The match seemed to turn in Brazil's favour when it was awarded a penalty shot with 12 minutes to go, but French goalkeeper Joel Bats saved Zico's effort and France went on to win the contest in the gruelling heat in a dramatic penalty shootout.
The grudge match between Argentina and England took place the next day at Azteca stadium in Mexico City. The game was played under a cloud of socio-political tension, the Argentine press egging on the national team to exact revenge on the English and reclaim honour after losing the 1982 Falklands War.
A goalless and fairly uneventful opening 45 minutes gave way to an incident-filled second half where Maradona delighted spectators with his devilish genius and produced two of the most talked about goals in World Cup lore.
The first came six minutes after the restart when the stout Argentine burst through the brittle English defence with a quick turn of pace before losing the ball. England midfielder Steve Hodge couldn't clear it and hooked the ball over his head towards his own goal after taking a feeble swipe.
As the ball hung majestically in the air, England goalkeeper Peter Shilton and Maradona raced for it, but the Argentine trickster slyly punched the ball as both players went up for it, expertly camouflaging his offence and duping the linesman and referee by nodding his head as if he made contact with it.
The ball rolled across the goal-line as Maradona celebrated while England protested to no avail. At the post-match press conference, a brazen Maradona claimed the goal was scored "a little bit by the Hand of God, another bit by the head of Maradona." TV networks around the world showed the incident time and time again that evening, as Maradona's "Hand of God" goal became enshrined in the sporting lexicon.
Just minutes after punching the ball into the net, Maradona scored legitimately against England with what many consider not only the greatest goal ever at the World Cup, but also the greatest in the history of the game.
The Argentine master collected the ball 10 yards inside his half and slowly dribbled into English territory. As he picked up speed, he began to breeze by one England player after another, his remarkable dribbling skills and vision carrying him forward. After effortlessly slaloming his way through half the England team, he burst into the penalty area and ended his 75-yard run to glory by coolly slotting the ball past an onrushing Shilton into the back of the net.
In a span of four minutes the world had seen the worst and best of the Argentina's sporting god. While the "Hand of God" goal was the very definition of deceitful, Maradona's second goal, later dubbed "The Goal of the Millennium," was pure poetry, affirmation of his genius and standing as the greatest player in the world.
Gary Lineker scored with nine minutes left, but the English (who were outplayed and rightly lost) were sent home and humbled at the feet - and hand - of Maradona.
What would Maradona do for an encore? Belgium found out to its peril in the semifinals when he scored in the 52nd minute. The Napoli star followed it up with another sublime solo effort nine minutes later when he raced deep into the offensive zone and left four Belgian defenders for dead before swerving and rifling the ball into the net. 2-0. Game, set and match to the Argentines.

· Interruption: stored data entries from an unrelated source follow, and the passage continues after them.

Computed values

| Crystal | Symmetry | System | Theory | Remark | Surface energy [J/m2] |
|---|---|---|---|---|---|
| Ruddlesden-Popper Sr2TiO4 | I4/mmm | (100) surface, 5.8 Å film | r²SCAN | - | 1.2 |
| (10-10)-oriented Co1 Fe1 Si1 surface | P-62m, No. 189 | thickness t = 20.3 Å | PET-OMat-S (machine-learned potential) | - | 2.4 |
| (110)-oriented Ag5 Ca1 La4 surface | P4/mmm, No. 123 | thickness t = 10.5 Å | PBEsol | - | 0.8 |
| CaTl2I4 | C2/m | (100) surface, 19.6 Å film | r²SCAN | doubtful: it includes the strain energy of another functional's geometry | 0.1 |
| (10-10)-oriented Ge1 Sb2 Zr6 surface | P-62m, No. 189 | thickness t = 6.5 Å | BEEF-vdW | doubtful: it includes the strain energy of another functional's geometry | 1.5 |
| ZrAuZn2 | F-43m | (110) surface, 9.1 Å film | PBEsol | - | 1.4 |
| (010)-oriented Cl4 Cs1 Cu2 Tl1 surface | I222, No. 23 | thickness t = 4.0 Å | PET-OMAD-S+D3(BJ) (machine-learned potential) | - | 0.3 |
| (110)-oriented full-Heusler TiRu<sub>2</sub>Ge surface | - | thickness t = 10.6 Å | WC | doubtful: it includes the strain energy of another functional's geometry | 2.4 |
| InAl2B2As5 | Cm | (010) surface, 7.5 Å film | HSE06 | - | 0.6 |
| (11-20)-oriented K1 S2 Ti1 surface | R3m, No. 160 | thickness t = 3.5 Å | TM | doubtful: it includes the strain energy of another functional's geometry | 0.4 |
| PdAuIn2 | P4/mmm | (110) surface, 9.4 Å film | LDA | doubtful: it includes the strain energy of another functional's geometry | 1.0 |
| rutile VO2 | P42/mnm | (101) surface, 9.5 Å film | MACE-MPA-0 (machine-learned potential) | - | 0.9 |
| (100)-oriented Cu1 S1 Sc1 Se1 surface | C2/m, No. 12 | thickness t = 12.4 Å | HSEsol | doubtful: it includes the strain energy of another functional's geometry | 0.4 |
| (101)-oriented Al1 Mn1 surface | P4/mmm, No. 123 | thickness t = 12.8 Å | r²SCAN | doubtful: it includes the strain energy of another functional's geometry | 1.7 |
| CeCuOTe | P4/nmm | (101) surface, 11.1 Å film | PBEsol | - | 0.6 |
| (001)-oriented Cu6 Ge1 Zn5 surface | P2/m, No. 10 | thickness t = 19.1 Å | PET-OMat-S (machine-learned potential) | - | 1.0 |
| (111)-oriented As1 Ni2 surface | Fm-3m, No. 225 | thickness t = 9.3 Å | MACE-MPA-0 (machine-learned potential) | - | 0.9 |
| (001)-oriented perovskite CaPbO<sub>3</sub> surface | - | thickness t = 11.3 Å | r²SCAN | - | 1.1 |
| (11-20)-oriented Al1 In1 Te2 surface | R3m, No. 160 | thickness t = 6.1 Å | r²SCAN | - | 0.2 |
| (100)-oriented In1 Ir2 Nb2 surface | P4/mbm, No. 127 | thickness t = 7.7 Å | r2SCAN+D3(BJ)+SOC | doubtful: it includes the strain energy of another functional's geometry | 2.7 |
| (110)-oriented Ba2 Ca1 O6 Ru1 surface | Fm-3m, No. 225 | thickness t = 5.9 Å | MACE-MPA-0 (machine-learned potential) | not the ground state | 0.9 |
| (10-11)-oriented Ca1 O3 Ti1 surface | R-3, No. 148 | thickness t = 17.4 Å | rigid-ion Morse (force field) | - | 1.4 |
| (110)-oriented wurtzite-derived Mg<sub>2</sub>SbN<sub>3</sub> surface | - | thickness t = 15.4 Å | PBEsol | - | 1.7 |
| (10-10)-oriented Ag1 W6 surface | R-3, No. 148 | thickness t = 3.4 Å | EAM (force field) | - | 2.3 |
| (001)-oriented Pd12 W1 surface | Im-3, No. 204 | thickness t = 3.7 Å | PBEsol | - | 2.0 |
| (11-20)-oriented Pd1 Te1 surface | R3m, No. 160 | thickness t = 22.1 Å | r2SCAN+rVV10 | doubtful: it includes the strain energy of another functional's geometry | 0.7 |
| (010)-oriented F5 In1 Ti1 surface | Imm2, No. 44 | thickness t = 4.5 Å | PBEsol | - | 0.1 |
| (10-11)-oriented O3 Sr1 Ti1 surface | R-3, No. 148 | thickness t = 4.4 Å | PBEsol | - | 0.7 |
| (001)-oriented Cu1 Te1 Y2 surface | Cmcm, No. 63 | thickness t = 8.7 Å | PET-OMat-S (machine-learned potential) | - | 0.9 |
| YHf4Co5 | P4/mmm | (101) surface, 9.2 Å film | HSE12s | doubtful: it includes the strain energy of another functional's geometry | 2.4 |
| (101)-oriented Ga1 Ru1 Sr1 surface | P4/nmm, No. 129 | thickness t = 11.3 Å | HSEsol | doubtful: it includes the strain energy of another functional's geometry | 1.2 |
| (101)-oriented Ni1 P1 Zr4 surface | P4/mcc, No. 124 | thickness t = 8.1 Å | PBEsol | - | 1.9 |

France and West Germany met in the semifinals for the second straight time, with the French looking to exact revenge over Seville. Harald Schumacher and Patrick Battiston shook hands before the match, but France squandered several chances, allowing the Germans to emerge victorious 2-0 and advance to their fifth World Cup final.
And so to the final, on June 29, at the Azteca stadium, where Maradona had been at his best for the entire tournament.
The Germans assigned Lothar Matthaus the Herculean task of marking Maradona. While Matthaus duly kept the Argentine maestro in check, more or less, his defensive duties robbed West Germany of his creativity in midfield
The cerebral Matthaus found the going rough at first: Maradona played a back-heel pass to a teammate, leaving Matthaus in dire straits. The German reacted by chopping down the Argentine from behind. Argentina duly punished Matthaus for his rash challenge when Jorge Burruchaga delivered a high ball into the penalty area from the ensuing free kick. Jose Luis Brown ghosted towards the far post and nodded the ball into the net in the 22nd minute.
It was a disaster start for the ultra-defensive Germans. Still, Matthaus got a handle on controlling Maradona, forcing Argentina to explore other options. Down a goal, the Germans committed more players forward in attack at the start of the second half but were cruelly hoisted by their own petard.
With Germany caught up-field, Argentina quickly launched a counterattack. Hector Enrique fed a pass to Jorge Valdano on the left and he swept the ball past an onrushing Schumacher before depositing the ball into the net. 2-0 for Argentina after 56 minutes.
West Germany looked dead and buried, but manager Franz Beckenbauer substituted the tall centre-forward Dieter Hoeness into the game and his team suddenly found life in the 74th minute. Rudi Voller, another second-half substitute, headed a corner kick into the path of Karl-Heinz Rummenigge who scored.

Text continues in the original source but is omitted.